Now it does look like I may be a little more racer boy than they are looking for here in this group, and I will never claim to be otherwise. Even though my legs are not shaved and I log a lot more hours on fat tires than skinny I believe in racing. At its most basic level it is an all out trail ride with good friends, the more complex element involves combining your values with long term projections, making a plan and then laying your soul on the line to see what your made of(that all can be a frightening prospect, and may never overcome). I believe I have a balance between the different sides of racing, and the MTB industry would do well to take a cue from myself and my many racing mates on how to throw down and still keep our world attractive to the outsiders looking in.

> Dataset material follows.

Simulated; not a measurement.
{"formula": "CaGa6Al2", "space_group": "Immm", "property": "Bader charges", "method": {"name": "r²SCAN, with Bader's analysis of the density", "program": "our DFT code", "known_error": "In our tests on over 100 crystals, our DFT code's and VASP's mean charges of an element differed by 0.01 e in the median, and by about 0.3 e at most, in perchlorates, where our DFT code's match a calculation with all the electrons."}, "notes": ["Sites are numbered by element in the order of the structure's list, and are given only where an element's atoms differ by 0.05 e or more.", "A Bader charge is not an oxidation state: in a salt it's usually smaller, and in an alloy it also counts how the atoms share the space.", "Our own script averages the atoms' charges, and gives any maximum of the density on a bond between two like atoms of a non-metal or metalloid to those atoms.", "Electrons between the atoms, as in an electride, count as an atom's unless the density has a maximum there."], "structure": {"cell": {"a": 4.025, "b": 7.224, "c": 12.076}, "sites": [["Ca", "2a", 0, 0, 0], ["Ga", "4h", 0, 0.1794, 0.5], ["Ga", "8l", 0, 0.3161, 0.3037], ["Al", "4j", 0.5, 0, 0.3866]], "relaxed_in": "r²SCAN", "starting_structure": "a calculated one from the Alexandria database"}, "values": {"mean_charges_e": {"Ca": 1.4, "Ga": -0.54, "Al": 0.93}, "charges_of_unlike_sites_e": {"Ga1": -0.88, "Ga2": -0.37}, "mean_basin_volumes_Å3": {"Ca": 14.9, "Ga": 22.2, "Al": 13.6}}, "ground_state": {"method": "r²SCAN", "program": "our DFT code", "energy_above_hull_meV_per_atom": 105, "magnetic_order": "none"}, "run_times": {"this_property": ["Our DFT code, r²SCAN single point with Bader charges (9 atoms, 480 k-points): 20 s on 4 vCPUs (AMD EPYC)."]}}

I also fit right in on the trail care side if the coin. My father and I initially created the trails that have mutated into Lake Wilson's supreme dream ribbon. Myself and my trail partner Bob Behrens scratched in a network of trails along the Arkansas River in Great Bend, KS. And now that I am in Kansas City I have put many hours into the beginning of the masterpiece that will be Swope Park. There is absolutely nothing that gets my crank turning like Swope Park-the future is so exciting for the miles and miles of steep rocky root infested trails that will be smack in the heart of Kansas City, Missouri.
Specialized wants riders that can lead group rides. I think I am well qualified in that regard. Currently I lead 3 rides a week for Spin Pizza, and every weekend we do not race put together a small band of rangers to assault either Landahl or Swope. I also guided in this cool little mountain biking location called Moab, Utah for 6 months. This is a duty I can perform at a high proficiency level.
Specialized wants riders that respect and our respected by their mountain biking peers. I know how hard I have worked so that I can feel I have my place in our greater mountain bike community. Anyone who I witness take the time and make the effort to really live out what they love in bikes is a friend of mine. I can not speak for everyone out there but I believe they feel the same of me. If that is true of you reading this I would appreciate you leaving a note in the comments for me to prove this to Specialized's Stumpjumper Trail Crew assembly team.
There is my pitch, I will hope for the best, which is hands loose on the bars, elbows bent, hips floating over the saddle, left foot leading, bike leaning subtly inside, eyeing the outside bank in the bench, that should give you just enough time to straighten it up to bump jump the root garden just ahead.